Experimental study on the influences of charging structure with various filling mediums on rock blasting performances

Decoupled charge blasting is widely used in tunnel contour excavation to mitigate overbreak/underbreak and the extent of excavation damaged zone, which plays a pivotal role in enhancing the safety and efficiency of tunnel construction. This study experimentally investigates the influences of filling medium (air, water, sand and clay) on blasting performances. Five single hole blast (SHB) tests with a blasthole length of 1.0 m and blasthole diameter of 45 mm are first conducted in an underground tunnel. The ground vibration signals are captured using three-component seismic vibrometers installed at different distances away from the blasthole. The blast induced crater is automatically measured using a 3D laser scanner and the post-blast rock fragmentation is analyzed using the open-source program ImageJ. Subsequently, the peak pressure, particle velocity and displacement on the borehole wall with respect to various filling mediums are theoretically deduced and analyzed. The experimental results indicated that the fully coupled blasting produces the largest near-field peak particle velocity (PPV), finest rock fragmentation and largest crater, but also the highest PPV attenuation rate.
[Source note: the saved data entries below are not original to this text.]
Computed values

DFT-r2SCAN run on Y3AlS (R-3m, #166) finished: theoretical energy band gap = 0.00 eV
HISS run on HfSn2Se6 (R-3) finished: theoretical energy band gap = 1.33 eV
DFT-HSE06 run on CsPb2F5 (I4/mmm) finished: theoretical energy band gap = 4.92 eV
HISS run on Nb5IrRh4 (P4/mmm, #123) finished: theoretical energy band gap = 0.00 eV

Computed values

## trirutile-type nickel tantalate, tellurium dopant on a tantalum site (TeTa), 1 out of 8
r2SCAN-L results
remark: doubtful: the moment doesn't fit the electron count, so bands are partly filled on this k-mesh
M_tot per cell: 7.667 μ_B
largest local magnetic moment (spin contribution): 1.619 μ_B

## CoTeBr in Cm, neutral cobalt vacancy (VCo), 36-atom simulation cell
r2SCAN+rVV10 results
M_tot per cell: 1 μ_B
largest local magnetic moment (spin contribution): 0.399 μ_B

## palmierite-type barium orthovanadate, tellurium dopant on a vanadium site (Te_V), Te doping level: 12.5%
r2SCAN meta-GGA results
M_tot per cell: 1 μ_B
largest local magnetic moment (spin contribution): 0.211 μ_B

## magnesium orthogermanate (Mg2GeO4) in Imma, gallium dopant on a germanium site (GaGe), 1 out of 4
LDA+U results
M_tot per cell: 0.959 μ_B
largest local magnetic moment (spin contribution): 0.159 μ_B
WC predicts that tetragonal Rb₅NaO₂Te (space group P4/mmm, #123) has a conduction-band effective mass of 0.35 m₀.
PBEsol predicts that orthorhombic K₂PdSe₂ (space group Cmc2₁, #36) has a conduction-band effective mass of 0.60 m₀.
LDA predicts that YBiO2Se (space group Cmcm) has a conduction-band effective mass of 0.53 m₀.
MS-PBEl predicts that Rb2SeO2F4 (space group I4/mmm) has a conduction-band effective mass of 1.28 m₀.
mBEEF predicts that LaYSe3 (space group Pnma) has a conduction-band effective mass of 1.81 m₀.
PBEsol predicts that CdZn3Sn2O8 (space group R-3m) (remark: doubtful: the gap is so narrow that the bands may be inverted) has a conduction-band effective mass of 0.16 m₀.
mTASK gives monoclinic ScGe₂InSeS₄ (space group Cm, #8) a conduction-band effective mass of 0.44 m₀.
TASK predicts that tetragonal Cu₂ZnBr₄ (space group P4̄2m, #111) has a conduction-band effective mass of 0.35 m₀.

Simulation summary

DFT-r2SCAN predicts that orthorhombic Sr3PtN2 (Pnma, No. 62) has a total magnetic moment per atom of 0.00 Bohr magnetons per atom.
r2SCAN+rVV10 predicts that rocksalt yttrium nitride (Fm-3m, No. 225) has a total magnetic moment per atom of 0.00 Bohr magnetons per atom.
r2SCAN+rVV10 gives hexagonal Cs3OBr (P6_3/mmc, No. 194) a total magnetic moment per atom of 0.00 Bohr magnetons per atom.
DFT-r2SCAN predicts that monoclinic RbMn3TiO8 (Cm, No. 8) has a total magnetic moment per atom of 0.31 Bohr magnetons per atom.
DFT-r2SCAN gives monoclinic LiCoSbO4 (C2/m, No. 12) a total magnetic moment per atom of 0.00 Bohr magnetons per atom.
r2SCAN+D4 gives rhombohedral zinc cyanamide (R-3m, No. 166) a total magnetic moment per atom of 0.00 Bohr magnetons per atom.
optB86b-vdW predicts that orthorhombic antimony selenobromide (Pnma, No. 62) has a total magnetic moment per atom of 0.00 Bohr magnetons per atom.
r2SCAN+U gives tetragonal AgNiF4 (I-4m2, No. 119) a total magnetic moment per atom of 0.00 Bohr magnetons per atom.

Simulation summary

According to HSE06, Mg2PtAl (space group P63/mmc) has a volume of 18 Å3/atom.
At the r2SCAN level, Ti4CoAu8Al3 (space group P4/mmm) (at 8 GPa) shows a volume of 16 Å3/atom.
At the PET-MAD-S 1.6 (machine-learned potential) level, In3Ga5C6 (space group Pm) shows a volume of 15 Å3/atom.
At the PBEsol level, ZnTi2O4 (space group Cmcm) shows a volume of 10 Å3/atom.
At the rigid-ion Morse (force field) level, BaZr4O9 (space group Pmmn) shows a volume of 16 Å3/atom.
According to r2SCAN, Mg2AlSbN4 (space group Pmn21) has a volume of 13 Å3/atom.
At the MACE-MPA-0 (machine-learned potential) level, CaLaZn (space group I4mm) shows a volume of 31 Å3/atom.
According to r2SCAN, Ag2MgSnS4 (space group Ama2) has a volume of 24 Å3/atom.
At the PBEsol level, SnZrO3 (space group Amm2) shows a volume of 14 Å3/atom.
At the rev-vdW-DF2 level, AuS2TaO7 (space group Cmcm) shows a volume of 14 Å3/atom.
According to rev-vdW-DF2, SrMnCl4 (space group P2/m) has a volume of 27 Å3/atom.
According to PBEsol, Zr5Bi (space group Cmmm) has a volume of 22 Å3/atom.
At the GFN1-xTB (tight binding) level, Ga2AlP3 (space group P3m1) shows a volume of 22 Å3/atom.
At the HSE06 level, Pb3Si3N8 (space group P-6) (-1.6% biaxial strain in the (0001) plane) shows a volume of 13 Å3/atom.
Measurements on NbCo2Sn (Fm-3m) find a volume of 14.56 Å³/atom (diffraction). According to LDA, NbCo2Sn (space group Fm-3m) has a volume of 14 Å3/atom.
At the vdW-DF3-opt1 level, ZnHg3S4 (space group P-43m) shows a volume of 24 Å3/atom.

Crystal & Space group & Method & Remark & Result \\
\hline
Fm-3m Al(110) on Fm-3m K2PtCl6(110) & - & r2SCAN+rVV10 & - & shortest distance across 2.20 Å; interface dipole -1.21 eV \\
Cd$_{2}$GeAs$_{4}$(101) (Pnma) with a LiCl(100) (Fm-3m) overlayer, lattice match 2 & - & r2SCAN+rVV10 & - & work of separation 0.255 J/m²; shortest distance across 2.62 Å; interface dipole -0.834 eV \\
Fm-3m Pt(100) on F-43m GaSb(110), fit 2 & - & r2SCAN+rVV10 & this method failed a lab check: work of separation & work of separation 3.22 J/m² \\
GaSb(110) (F-43m) with an Au(111) (Fm-3m) overlayer, lattice match 3 & - & r2SCAN+rVV10 & - & shortest distance across 2.54 Å; interface dipole 0.900 eV \\
B$_{4}$C & P-1, #2 & DD-r2SCANH & - & excess of the least direct gap over the band gap by DD-r2SCANH 0.04 eV \\
TlCuTiTe$_{3}$ & P2$_{1}$/m, #11 & r2SCAN & - & density 6.93 g/cm³; energy above competing phases 5 meV/atom; cohesive energy 3.47 eV/atom \\
NaSbO$_{3}$/AgTaO$_{3}$ interface, pseudomorphic on LaGaO$_{3}$(001) & - & a dielectric-dependent hybrid + spin-orbit coupling & this method failed a lab check: barrier for electrons & electron barrier from the first layer into the second 1.23 eV \\
film of La$_{2}$Hf$_{2}$O$_{7}$(110) (Fd-3m) on NdGaO$_{3}$(100) (Pnma) & - & r2SCAN+rVV10 with HSE06 band edges & 4f levels left out & valence offset (film less substrate) 0.413 eV; conduction offset (film less substrate) 0.642 eV \\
1. IrO4Sr2 (space group No. 139), (101)-oriented surface, terminated by half a layer of Sr over O: r²SCAN surface energy γ̄ (mean of top and bottom surfaces) 1.19 J m⁻², azimuthally averaged mean surface stress (tensile > 0) 2.2 N/m
2. In2ScZr (space group No. 123), (001)-oriented surface, terminated by Sc over In and, on the other side, terminated by In over Zr: r²SCAN surface energy γ̄ (mean of top and bottom surfaces) 1.58 J m⁻², azimuthally averaged mean surface stress (tensile > 0) -0.2 N/m
3. Ca6MoO8 (space group No. 139), (001)-oriented surface, terminated by O over Ca4O2 and, on the other side, terminated by Ca2MoO4 over O: r2SCAN+U surface energy γ̄ (mean of top and bottom surfaces) 0.81 J m⁻², occupied surface-state energy relative to the VBM 0.22 eV, azimuthally averaged mean surface stress (tensile > 0) 1.4 N/m
4. In6LaNi3 (space group No. 59), (001)-oriented surface, terminated by half a layer of La over 2 In and, on the other side, terminated by half a layer of La over In: r²SCAN surface energy γ̄ (mean of top and bottom surfaces) 1.08 J m⁻², azimuthally averaged mean surface stress (tensile > 0) 0.9 N/m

DFT results

compound, symmetry, case, theory, mean isomer shift against Ru metal [mm/s]
Nb4MnRu3, #123, 99Ru Mössbauer spectrum, r2SCAN meta-GGA, 0.05
YRuIn, #189, 99Ru Mössbauer spectrum, r2SCAN meta-GGA, -0.19
NbRu3Ga2, #123, 99Ru Mössbauer spectrum, r2SCAN meta-GGA, -0.39
Ta2Ru3Rh3, #47, 99Ru Mössbauer spectrum, r2SCAN meta-GGA, -0.02
Y2CoRu3Si4, #115, 99Ru Mössbauer spectrum, r2SCAN meta-GGA, -0.24
BaMn2Ru4O11, #15, 99Ru Mössbauer spectrum, r2SCAN meta-GGA, -0.41
HfRu5Ga4, #123, 99Ru Mössbauer spectrum, r2SCAN meta-GGA, -0.50
Ba4YbRu3O12, #8, 99Ru Mössbauer spectrum, r2SCAN meta-GGA, -0.11
BaRu3Sn6, #63, 99Ru Mössbauer spectrum, r2SCAN meta-GGA, -0.59
Ru3Rh5, #25, 99Ru Mössbauer spectrum, r2SCAN meta-GGA, -0.01
ScHf3Ru4, #47, 99Ru Mössbauer spectrum, r2SCAN meta-GGA, -0.10
LaMgRu, #189, 99Ru Mössbauer spectrum, r2SCAN meta-GGA, -0.02
Ti3Ru4Ga, #47, 99Ru Mössbauer spectrum, r2SCAN meta-GGA, -0.14
Hf2Ru5ZnB2, P4/mbm, 99Ru Mössbauer spectrum, r2SCAN meta-GGA, -0.23
U2Ru3Si5, #15, 99Ru Mössbauer spectrum, r2SCAN meta-GGA, -0.20
LaRu2, #194, 99Ru Mössbauer spectrum, r2SCAN meta-GGA, 0.09
ordered W0.5Mo0.5Ru3, #187, 99Ru Mössbauer spectrum, r2SCAN meta-GGA, 0.05
Sc6Ru5As, #71, 99Ru Mössbauer spectrum, r2SCAN meta-GGA, -0.11
ScRuGe2, Pbam, 99Ru Mössbauer spectrum, r2SCAN meta-GGA, -0.42
GdRuO4, P-1, 99Ru Mössbauer spectrum, r2SCAN meta-GGA, 0.04
Zr3NbRu4, #47, 99Ru Mössbauer spectrum, r2SCAN meta-GGA, -0.03
TaRuTe4, #31, 99Ru Mössbauer spectrum, r²SCAN+rVV10, -0.51
Sc2TiRu3, #123, 99Ru Mössbauer spectrum, r2SCAN meta-GGA, -0.06
Ta5Ru6Rh, #71, 99Ru Mössbauer spectrum, r2SCAN meta-GGA, -0.05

Calculated properties

According to LDA, TiNiCuAl [F-43m] has a near-Fermi-level density of states (DOS, window half-width ≈ 0.2 eV) of 0.493 states/eV per atom and an average electron speed at the Fermi level of 3.175 10⁵ m/s.

At the r²SCAN+D3(BJ)+SOC level, NaLiRaSnSe4 [I-4] (uniaxial strain ∥ [001]: +3.6%) shows a cell volume per atom of 29 Å3/atom.

At the MACE-MPA-0 (machine-learned potential) level, TiPdCu2 [Pmmn] shows a B0 of 152 GPa.

According to AM05+U, PbZn3Te4 [P-43m] has a cell volume per atom of 32 Å3/atom.

At the rev-vdW-DF2 level, trigonal selenium shows a cell volume per atom of 25 Å3/atom. Experiment gives it a volume of 27.26 Å³/atom (diffraction).

At the SevenNet-0 (machine-learned potential) level, MnCoB [Ima2] shows a heat of formation of -0.3 eV atom⁻¹.

At the HSE12s level, LaAuZn2Al [Imm2] shows a near-Fermi-level density of states (DOS, window half-width ≈ 0.2 eV) of 0.520 states/eV per atom.

According to r2SCAN, SrPdTe [P-6m2] has a cell volume per atom of 27 Å3/atom.

According to r2SCAN, Tl2Se [P-3m1] (on the lattice of In2Se) has a near-Fermi-level density of states (DOS, window half-width ≈ 0.2 eV) of 0.162 states/eV per atom.

According to PBEsol, IrPTe [P213] has a direction-averaged hole mass mh (harmonic mean) of 0.341 m0, a polycrystalline shear modulus in the Voigt-Reuss-Hill approximation of 107.5 GPa, a Hill-averaged Young's modulus of 267.7 GPa, an elastic stiffness constant C11 of 364.1 GPa and an elastic stiffness constant C12 of 80.78 GPa.

According to PBEsol, magnesium indium sulfide (MgIn2S4) [P-42m] (remark: without LO-TO splitting) has a maximum zone-center phonon frequency (no LO-TO splitting) of 345 cm⁻¹.

According to PBEsol, InGa2Al2P5 [Cm] has a heat of formation of -0.4 eV atom⁻¹.

At the WC level, MoNi3Al2 [P4/mmm] (remark: doubtful: it includes the strain energy of another functional's geometry) shows a heat of formation of -0.4 eV atom⁻¹.

At the r²SCAN+SOC level, ordered Ta0.5Nb0.5 [Cmme] (with the lattice vectors of TaW) shows a near-Fermi-level density of states (DOS, window half-width ≈ 0.2 eV) of 1.302 states/eV per atom and an average electron speed at the Fermi level of 4.673 10⁵ m/s.

At the PBEsol level, Sc4OSe3 [Cmmm] shows a B0 of 101 GPa.

According to r2SCAN, LaCd3Al2 [P6/mmm] has a near-Fermi-level density of states (DOS, window half-width ≈ 0.2 eV) of 0.526 states/eV per atom, an isotropically averaged Drude plasma energy of 4.761 eV, a free-carrier plasma energy in the ab plane of 4.711 eV, a Drude plasma frequency for light polarized along c of 4.860 eV, a directionally averaged resistivity–mean free path product of 14.48 10⁻¹⁶ Ω m² and a basal-plane resistivity scaling figure of merit (ρ0λ) of 14.54 10⁻¹⁶ Ω m².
Computed values

Crystal  Symmetry  Case  Method  Remark  Result
W2Mo2Se3Te5  Pm  -  rev-vdW-DF2  -  near-Fermi-level density of states (DOS, window half-width ≈ 0.4 eV) 0.313 states/eV per atom
trigonal HfZrN2  P-3m1, No. 164  -  DFT (r2SCAN)  -  near-Fermi-level density of states (DOS, window half-width ≈ 0.4 eV) 0.309 states/eV per atom
monoclinic Fe2PtPdNi8  Pm, No. 6  -  DFT (PBE)  -  near-Fermi-level density of states (DOS, window half-width ≈ 0.4 eV) 1.086 states/eV per atom; degree of spin polarisation around E_F -55.79 %; maximum local spin moment 2.951 Bohr magnetons
Cr4GeS8  F-43m  on the lattice of V4GeS8  DFT (r2SCAN)  doubtful  near-Fermi-level density of states (DOS, window half-width ≈ 0.4 eV) 0.163 states/eV per atom; degree of spin polarisation around E_F 54.41 %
Computed values

formula; system; method; volume [Å³ per atom]; observed
orthorhombic PdSi; (001) in-plane biaxial strain of -2%; GGA-PBEsol; 14; unstrained PdSi (Pnma): volume = 14.65 Å³/atom (diffraction)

DFT results

1. Nb$_2$Li$_{16}$ON$_8$ (R$\bar{3}$): DFT-r2SCAN density 2.74 g/cm³, cohesive energy 3.96 eV/atom
2. Mn$_2$Sr$_7$O$_{10}$ (R$\bar{3}$m): DFT-r2SCAN density 4.90 g/cm³, energy above competing phases 93 meV/atom, cohesive energy 5.24 eV/atom
3. Cu$_2$KRbF$_6$ (P4/nbm): DFT-r2SCAN density 4.43 g/cm³, energy above competing phases 0 meV/atom, cohesive energy 3.85 eV/atom
4. CrP$_2$O$_7$ (P2$_1$): DFT-r2SCAN density 3.04 g/cm³, energy above competing phases 10 meV/atom, cohesive energy 5.27 eV/atom
5. GaCo$_4$Mn$_2$Si (P4/mmm): DFT-r2SCAN density 8.27 g/cm³, energy above competing phases -7 meV/atom, cohesive energy 4.48 eV/atom, states at Fermi level 0.40 per eV per atom
6. ThK$_2$As$_2$ (P$\bar{3}$m1): DFT-PBE density 3.74 g/cm³, energy above competing phases 58 meV/atom, cohesive energy 3.54 eV/atom, states at Fermi level 0.38 per eV per atom
7. MoVC$_2$ (R$\bar{3}$m): DFT-PBE density 7.31 g/cm³, energy above competing phases 178 meV/atom, cohesive energy 7.00 eV/atom, states at Fermi level 0.58 per eV per atom
8. CrSbS (P2$_1$3): DFT-r2SCAN density 5.67 g/cm³, energy above competing phases 140 meV/atom, cohesive energy 3.47 eV/atom
9. ZrNiS$_2$ (P3m1): DFT-r2SCAN density 5.23 g/cm³, energy above competing phases -6 meV/atom, cohesive energy 5.44 eV/atom
10. OsIrB2 (P-6m2): DFT-r2SCAN density 15.96 g/cm³, energy above competing phases 41 meV/atom, cohesive energy 7.13 eV/atom, states at Fermi level 0.32 per eV per atom
11. BaPtGe2P (I4mm): DFT-r2SCAN density 8.12 g/cm³, cohesive energy 4.49 eV/atom, states at Fermi level 0.22 per eV per atom
12. Cr$_2$MnLiO$_6$ (R3): DFT-r2SCAN density 4.73 g/cm³, energy above competing phases 64 meV/atom, cohesive energy 5.09 eV/atom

Simulation summary

With r2SCAN meta-GGA, we obtain for HgAu2ZnGa [P3m1, trigonal] a formation energy from the elements of -0.09 eV/atom.
With DFT (PBEsol), we obtain for YTlSSe [P-6m2, hexagonal] (remark: without LO-TO splitting) a highest phonon wavenumber at q = 0 (without LO–TO splitting) of 280 cm^-1.
With DFT (PBEsol), we obtain for K2PdTe2 [Immm] an atomic volume of 31.8 Å³ per atom.
Calculations on Ba2SrZnS4 [Cmmm, orthorhombic] with DFT (PBEsol) (remark: without LO-TO splitting) yield a highest phonon wavenumber at q = 0 (without LO–TO splitting) of 274 cm^-1.
With PET-OMat-S (machine-learned potential), we obtain for BaCaN4 [C2] (-2% biaxial strain in the (001) plane) an atomic volume of 15.8 Å³ per atom.
With r2SCAN meta-GGA, we obtain for Ti3Fe3Ir3In2Ga [Imm2, orthorhombic] an atomic volume of 14.2 Å³ per atom.
Calculations on Ba2PbSnSe3S [Pm] with optB88-vdW yield a bulk modulus B of 39 GPa.
With r²SCAN+D4, we obtain for Ga2SiS [I-42d, tetragonal] (+2% [100] uniaxial strain) a softest optical mode frequency at q = 0 (negative if unstable) of 83.55 cm^-1, a mean electronic dielectric constant ε∞ of 10.22 and a long-wavelength index of refraction (isotropic average) of 3.197.
Calculations on MnP-type PtGe [Pnma] (-1.5% biaxial strain in the (001) plane) with r2SCAN meta-GGA yield an a-axis lattice constant of 5.689 Å, a lattice parameter b of 3.662 Å, a lattice constant c of 6.217 Å, a density of 13.73 g/cm³, a ⟨dNN⟩ of 2.476 Å and a minimum distance from Pt to its nearest neighbors of 2.476 Å. In experiments on PtGe (Pnma), a = 5.75, b = 3.72, c = 6.11 Å (powder, X-ray diffraction, on the paper's own axes).
With HSE06+BSE, we obtain for Ba2SrSO6 [Fm-3m, cubic] a lowest direct exciton binding energy of 0.664 eV and a 589 nm refractive index with excitonic contributions included of 2.044.
With HSE06 hybrid DFT, we obtain for Ir4As4TeSe3 [R3, rhombohedral] an atomic volume of 18.0 Å³ per atom.
Calculations on Ca3ZnSn2 [P4/mmm, tetragonal] with HSE06 hybrid DFT (remark: without LO-TO splitting) yield a highest phonon wavenumber at q = 0 (without LO–TO splitting) of 186 cm^-1.
Calculations on IrIn6 [P4/mmm, tetragonal] ((110)-plane biaxial strain: +3%) with r2SCAN meta-GGA yield an a-axis lattice constant of 4.588 Å, a lattice constant c of 8.236 Å, a density of 8.457 g/cm³, a ⟨dNN⟩ of 2.881 Å, a minimum distance from Ir to its nearest neighbors of 2.777 Å and a largest Ir–ligand distance in the first coordination shell of 2.777 Å.
Calculations on Mg4STe3 [Cm, monoclinic] ((001)-plane biaxial strain: +1%) with r2SCAN meta-GGA yield a strain-induced change in total energy of 0.992 meV/atom and an average in-plane stress (tensile positive) of 0.516 GPa.
With optB88-vdW, we obtain for CaCu2SiTe4 [I-42m, tetragonal] a harmonic average of the effective mass of holes over crystal directions of 0.506 m₀.
Calculations on Ba4PoTe3 [Pm-3m, cubic] with r2SCAN meta-GGA yield a static dielectric constant ε0 of 11.7.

First-principles data

formula  symmetry  system  theory  result
sodium gallium nitride (Na9Ga25N25)  P3m1, #156  wavelength: 1064, thickness: 10  DFT-PBEsol  contrast of the reflectance between polarisations at 1064 nm 37 points; mean absorption of a small sphere in water from 400 to 700 nm 6.6 μm² per μm³; mean absorption of a small sphere in water from 700 to 1350 nm 29.7 μm² per μm³; mean ε2 of the transitions between bands from 800 to 2500 nm 4.3
potassium copper sulfide (KCu2S2)  I4/mmm, #139  wavelength: 1064, thickness: 10  DFT-PBEsol  contrast of the reflectance between polarisations at 1064 nm 75 points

Among these decoupled charge blasts, water-decoupled blasting results in the finest fragmentation and maximum crater, whereas the corresponding PPV is at a much smaller level than coupled blasting. Sand and clay-decoupled blasts yield smaller PPV and crater but coarser fragmentation than water-decoupled blasting. Air-decoupled charge structure causes the minimum PPV and crater size, as well as the coarsest fragmentation. The theoretical analysis shows that the fully coupled blasting yields the largest borehole wall pressure (BWP), particle velocity and displacement on borehole wall than those induced by decoupled blasts, as well as the maximum attenuation rate of BWP and velocity. Additionally, water-decoupled blasting exhibits higher energy transfer efficiency so that a finer rock fragmentation and a larger crater are obtained than air, clay and sand decoupled blasts, but more attention should be paid to the blast vibration.